During the last five years gordongroup has been immersed in a project of a lifetime capturing in digital media the story about the First Modern Day Treaty in Canada. Canada is rich in diversity brought about by immigration over the last 500 years. Moreover, those who live here on the continent whose ancestral backgrounds and culture exceed the time of first arrival by European newcomers form a societal profile across Canada foundational to our country's provenance and identity.
These documentaries we hope will make a contribution and remain a record for those who aspire to learn more from the First Nations' perspective.
In 1975, The James Bay Northern Quebec Agreement known today as the First Modern Day Treaty in Canada was signed in the Province of Quebec. The Crees of Eeyou Istchee came forward and won, within the Canadian judicial system a court ruling in their favour to halt resource development. Vast areas of territory would be flooded since the provincial government wanted to harness rivers with hydro dams.
Rupert River "the Fours rapids" 2015
The project would forever alter the freshwater river arteries flowing throughout the Crees of Eeyou Istchee ancestral lands. These waterways, rich in life, flow westbound, their inland headwaters deep within the expansive boreal forest.The rivers form the largest fresh watershed in the world cascading toward the Quebec coastline out into the vast open seawaters of James Bay.
The first film in the series documents the story of what took place and captures the narratives of the signatories to the treaty.
In Canada Treaties have been signed over the last centuries. Old treaties were used during the pioneering era of settler societies through to the early days of the 20th. century. Negotiating old treaties was discontinued as a result of Canadian governments moving away from the notion of peace and friendship with aboriginal groups to a policy unfortunately of assimilation and extinguishment. The outcomes from colonial authorities that provided ill -conceived leadership to the dominant societies of the day drove the ideologies of assimilation over decades. This is of course a Canadian historical reality. Clearly, this strategy was not progressive nor has this long historical journey contributed meaningfully toward building a better more harmonized inclusive accord among Canadian society. The results of old treaties are evident on reserves across Canada today. Treaty making since 1975 has been more progressive while old treaties remain in dire need of renovating.
During the 1970’s era a new approach toward making treaties was ushered in.

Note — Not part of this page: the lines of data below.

Computed values

Task: estimate the LAK result for Sc2As in P-62m (remark: doubtful: the average over energy may be far from the value at the Fermi level itself, and can even change the other way).
Answer: density of states within about 0.2 eV of the Fermi level 0.990 states/eV per atom

Task: estimate the PET-MAD-S 1.6 (machine-learned potential) result for InGa$_2$Sb$_3$ in Pmm2 (remark: without LO-TO splitting).
Answer: highest zone-center phonon frequency 215 cm⁻¹

Q: What does RPA@r2SCAN give for CaPtP in P-6m2?
A: The formation energy is -1.10 eV per atom.

Q: What does r²SCAN give for ordered Cs$_{1.5}$Rb$_{0.5}$AuSb in Pm?
A: The theoretical smallest direct gap is 1.380 eV.

Task: estimate the MS1 result for ordered Zr$_{0.5}$Ti$_{0.5}$PtSi in P-4m2 (under biaxial strain of -0.8% in the (100) plane).
Answer: theoretical smallest direct gap 1.389 eV

Q: What does HSE03 give for Lu2B in Fm-3m?
A: The bulk modulus is 82 GPa.

Q: What does SCAN+rVV10 give for Ba$_2$TaSnO$_6$ in Fm-3m?
A: The formation energy is -2.86 eV per atom.

Task: estimate the TM result for VRh in Cmmm (under biaxial strain of +3% in the (100) plane).
Answer: volume 13.8 Å³ per atom
As measured, unstrained VRh (P4/mmm) has a volume of 13.58 Å³/atom (diffraction).

Task: estimate the HSE result for Ti2Zn2InGa in P-6m2.
Answer: theoretical band gap 0.00 eV

Q: What does r²SCAN give for Sr$_2$AuBiO$_6$ in C2/m (under biaxial strain of +0.8% in the (010) plane)?
A: The longest distance from Bi to its first shell of neighbours is 2.160 Å and the strain normal to the (010) plane is -0.749 %.

Task: estimate the mTASK result for PbCoCu$_2$O$_4$ in P4/mmm.
Answer: density of states within about 0.2 eV of the Fermi level 0.246 states/eV per atom, spin polarisation near the Fermi level 43.38 % and largest spin moment on one atom 2.240 μB

Q: What does DFT-LDA give for AlSb in P6$_3$/mmc (under biaxial strain of -2% in the (0001) plane) (remark: without LO-TO splitting)?
A: The highest zone-center phonon frequency is 238 cm⁻¹.
When unstrained AlSb (F-43m) is measured, the highest zone-centre phonon is 319 cm⁻¹ (infrared reststrahlen reflectivity).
GW (G₀W₀@PBE) predicts that Ga2AlAs3 [P3m1] has a calculated E_gap of 1.20 eV.
PBE+D3(BJ) predicts that romarchite (tin(II) oxide) (-1% biaxial strain parallel to (001)) has a D(E) averaged from about 0.2 eV below to about 0.2 eV above E_F of 0.051 states/eV per atom, a strain energy E_s of 2.105 meV/atom and a mean in-plane stress (negative in compression) of -1.695 GPa.
GGA-PBEsol predicts that ZrGeSi2O8 [Cmm2] has a mean atomic volume of 9.4 Å3/atom.
GGA-PBEsol predicts that cubic ordered GaSb0.25As0.75 [P-43m, #215] has a lattice constant a of 5.778 angstrom, a ρ_calc of 5.383 g/cm^3, an average nearest-neighbour interatomic distance of 2.489 angstrom, a shortest center-to-vertex distance in the Ga coordination polyhedron of 2.475 angstrom and a d_max from Ga to its first coordination shell of 2.587 angstrom.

| Formula | Symmetry | System | Method | Result | experiment |
|---|---|---|---|---|---|
| MnNi | P4/mmm, no. 123 | - | r2SCAN+rVV10 | energy of formation -0.23 eV per atom | - |
| rock-salt strontium telluride | Fm-3m, no. 225 | +2% uniaxial deformation along [111] | CHGNet 0.3.0 (machine-learned potential) | energy relative to the unstrained cell 0.503 meV/atom; uniaxial stress, positive in tension 0.219 GPa | - |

The James Bay Northern Quebec Agreement, was created, the James Bay Crees successfully fought for and enshrined this new treaty in collaboration with the provincial and federal legislators at that time. This was a structural change of large proportions in the middle ground between Crown Indigenous relations.
The film series chronicles for the viewer the lead up to the signing of the Canadian first modern day treaty of 1975. We cover that with the narratives provided by those who were actually there at the time including Billy Diamond, Philip Awashish, Able Kitchen, Fred Blackned, Robert Kanatewat and Smally Petawabano. Four other signatories had passed away. These participants were among well over 100 others who had a part and contributed to preserving history for present and future generations within the film series.
The film series is not only a reality check on the challenges faced by those who have been witness to the intrusion of dominant societies quest to gain access to resources upon First Nation ancestral lands but a series of testimonies about how these challenges have been overcome without violence rather incredible perseverance and dignity.
We capture the last forty years with four films. This period depicts the fight that took place throughout the 70s, 80s, and 90s, to have the Treaty agreements implemented. The most recent film gives voice to the events that unfolded over the first decade of the 21st century.
The Nisga’a Nation in the Nass Valley, Northern British Columbia fought for over a century leading up to 1970 to gain treaty rights within their territories in Canada. A declaration was granted by the Supreme Court in the 1970’s in favour of the the Nisga’a Nation. This ruling would eventually lead to a Modern treaty. The Nisga’a Nation entered into their treaty 24 years later with the Province and Federal government in 2000.